According to a CTV News report, experts attribute this trend to a combination of factors including elevated interest rates, construction expenses, delays, and a sluggish real estate market.
Mike Czestochowski, vice-chair of CBRE’s land services group, noted a stark increase in distress calls regarding such projects, indicating a growing frequency of financial strain in the industry.
Receivership is a legal mechanism to secure lenders through appointing a representative to manage distressed properties. This option, which is often thought of as a last resort, has become more prevalent as larger construction projects with multiple mortgages encounter financial troubles.
“These projects that are under construction, they've seen such a rise in prices that they just, they run out of money,” Lauren White, executive vice-president of CBRE’s land services group, told CTV.
High-rise building projects facing tougher challenges
One such example is the Elevate Condominiums project in Kitchener, Ontario, wherein creditors filed for receivership against the project owners. As of the time of filing in October, construction crews had walked off the site.
In December, a report revealed the owners had merely $300 in the bank when the receiver order went through on the side of a debt of over $100 million.
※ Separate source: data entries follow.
Zn 6.869 -7.006 -1.408
Zn 4.141 -4.274 -1.416
Zn 9.81 -4.238 -1.36
Zn 6.897 -1.354 -1.367
Zn 9.793 1.356 -1.368
Zn 6.921 4.227 -1.373
Zn 9.827 -9.86 -1.309
Zn 1.285 -1.312 -1.314
Zn 4.173 1.429 -1.285
Se 8.37 -8.35 0.002
S 5.568 -5.58 -0.026
Se 2.793 -2.78 -0.009
Se 8.363 -2.781 0.005
S 5.574 -0.002 -0.004
S 11.141 0.004 -0.004
Se 8.355 2.787 0.009
Zn 6.908 -4.25 1.341
Zn 9.875 -6.986 1.415
Zn 4.167 -1.287 1.411
Zn 9.806 -1.338 1.381
Zn 6.911 1.344 1.371
Se 8.369 -5.584 2.764
Se 5.574 -2.785 2.761
Se 8.354 0.004 2.801

One Zn vacancy (S6Se18Zn23, charge -1, atomic moments summing to 0.7 μB), relaxed in r2SCAN+rVV10:
47
Lattice="2.786 -8.358 -5.5691 2.786 8.358 -5.5691 8.358 -2.786 5.5691" pbc="T T T"
Se 5.565 -2.782 -8.344
Zn 7.048 -1.396 -6.969
Zn 4.177 1.489 -6.959
Zn 4.217 -4.187 -6.866
S 2.8 -2.798 -5.563
S 8.37 -2.776 -5.593
Se 5.558 -0.012 -5.569
S 2.815 -8.331 -5.537
Se 5.496 -5.649 -5.449
Zn 6.984 -4.17 -4.317
Zn 12.634 -4.094 -4.267
Zn 9.727 -1.453 -4.226
Zn 4.13 -1.437 -4.192
Zn 7.004 1.432 -4.243
Zn 4.131 4.157 -4.212
Se 5.502 -8.283 -2.837
Se 2.87 -5.663 -2.836
Se 8.359 -5.554 -2.787
Se 5.584 -2.806 -2.796
Se 11.157 -2.793 -2.78
Se 2.792 0.007 -2.757
Se 8.358 -0.007 -2.798
Se 5.564 2.775 -2.796
Zn 6.901 -6.962 -1.402
Zn 4.178 -4.258 -1.402
Zn 9.814 -4.237 -1.357
Zn 6.9 -1.352 -1.37
Zn 9.792 1.35 -1.367
Zn 6.915 4.223 -1.377
Zn 9.847 -9.862 -1.332
Zn 1.279 -1.304 -1.324
Zn 4.167 1.433 -1.289
Se 8.371 -8.369 -0.012
S 5.577 -5.577 -0.015
Se 2.778 -2.782 -0.017
Se 8.37 -2.774 0.001
S 5.574 0.006 -0.008
S 11.147 0.005 -0.008
Se 8.354 2.786 0.002
Zn 6.926 -4.231 1.332
Zn 9.862 -6.985 1.373
Zn 4.17 -1.292 1.355
Zn 9.814 -1.338 1.376
Zn 6.919 1.346 1.367
Se 8.375 -5.593 2.764
Se 5.559 -2.771 2.759
Se 8.365 0.006 2.798

One interstitial S atom (S7Se18Zn24, charge -2), relaxed in r2SCAN+rVV10:
49
Lattice="2.786 -8.358 -5.5691 2.786 8.358 -5.5691 8.358 -2.786 5.5691" pbc="T T T"
Se 5.561 -2.79 -8.344
Se 8.328 -0.002 -8.295
Zn 4.174 1.48 -6.972
Zn 6.97 -1.459 -6.906
Zn 4.191 -4.089 -6.773
S 8.336 -2.806 -5.62
Se 5.486 -0.043 -5.629
S 2.852 -8.349 -5.518
Se 5.657 -5.515 -5.507
S 2.823 -2.783 -5.475
S 3.054 2.793 -5.533
Zn 6.916 1.452 -4.383
Zn 9.692 -1.461 -4.306
Zn 4.215 -6.98 -4.233
Zn 4.225 4.138 -4.158
Zn 7.1 -4.121 -4.149
Zn 12.6 -4.02 -4.142
Zn 4.112 -1.386 -4.148
Se 8.305 0.029 -3.128
Se 8.429 -5.676 -2.851
Se 2.832 -5.551 -2.839
Se 5.612 -2.739 -2.789
Se 2.686 0.029 -2.818
Se 5.639 2.775 -2.759
Se 11.09 -2.734 -2.742
Se 11.086 2.694 -2.689
Zn 6.945 -6.903 -1.363
Zn 9.847 -4.375 -1.38
Zn 4.232 -4.163 -1.403
Zn 1.318 -1.365 -1.361
Zn 4.123 1.386 -1.426
Zn 6.968 4.314 -1.404
Zn 9.828 -9.817 -1.294
Zn 6.983 -1.304 -1.339
Zn 9.678 1.251 -1.274
S 5.517 -5.569 -0.082
S 5.282 0.015 -0.066
Se 8.368 -8.355 -0.003
Se 8.338 -3.173 -0.026
Se 2.783 -2.778 -0.003
S 8.337 -0.075 -0.016
Se 8.385 3.086 0.026
Zn 9.708 -1.332 1.268
Zn 7.013 1.249 1.257
Zn 9.758 -6.901 1.377
Zn 6.883 -4.371 1.39
Zn 4.158 -1.313 1.35
Se 5.616 -2.726 2.718
Se 8.435 0.023 3.094

One interstitial S atom (S7Se18Zn24, charge -1, atomic moments summing to 0.7 μB), relaxed in r2SCAN+rVV10:
49
Lattice="2.786 -8.358 -5.5691 2.786 8.358 -5.5691 8.358 -2.786 5.5691" pbc="T T T"
Se 5.59 -2.772 -8.361
Se 8.314 0.008 -8.32
Zn 4.173 -4.11 -6.907
Zn 6.984 -1.44 -6.902
Zn 4.221 1.461 -6.936
S 2.839 -8.318 -5.569
Se 5.608 -5.511 -5.562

Other instances include the receivership filing for a planned 55-story condo tower in downtown Vancouver and the legal action against a Mizrahi (128 Hazelton) Inc. condo project in Toronto.
While major developers still manage to secure funding, smaller ones struggle to access additional capital, according to Czestochowski.
Receiverships, predominantly seen in Ontario in recent times but also evident across various provinces, reflect the challenges posed by high-rise developments, which are prone to complexities and delays. The One, an 84-story building in Toronto, stands out as a high-profile case grappling with substantial debt and construction setbacks.
The overarching objective of receiverships is to salvage value for secured creditors, either by completing projects or selling assets to recoup losses. However, the process is intricate, often involving negotiations and legal hurdles. Notably, not all receivership applications are approved, as in the case of Cormandel Properties’ application in British Columbia.
The repercussions of receiverships extend beyond financial realms, impacting buyers and developers alike. Buyers may face uncertainties regarding their investments, while developers grapple with market dynamics and the challenge of offloading distressed properties.
“A lot of people are looking for a deal. They’re trying to time the bottom of the market, which no one can,” noted White.
Despite the current downturn, industry experts remain cautiously optimistic, anticipating a gradual recovery in the real estate market albeit over a seemingly protracted period.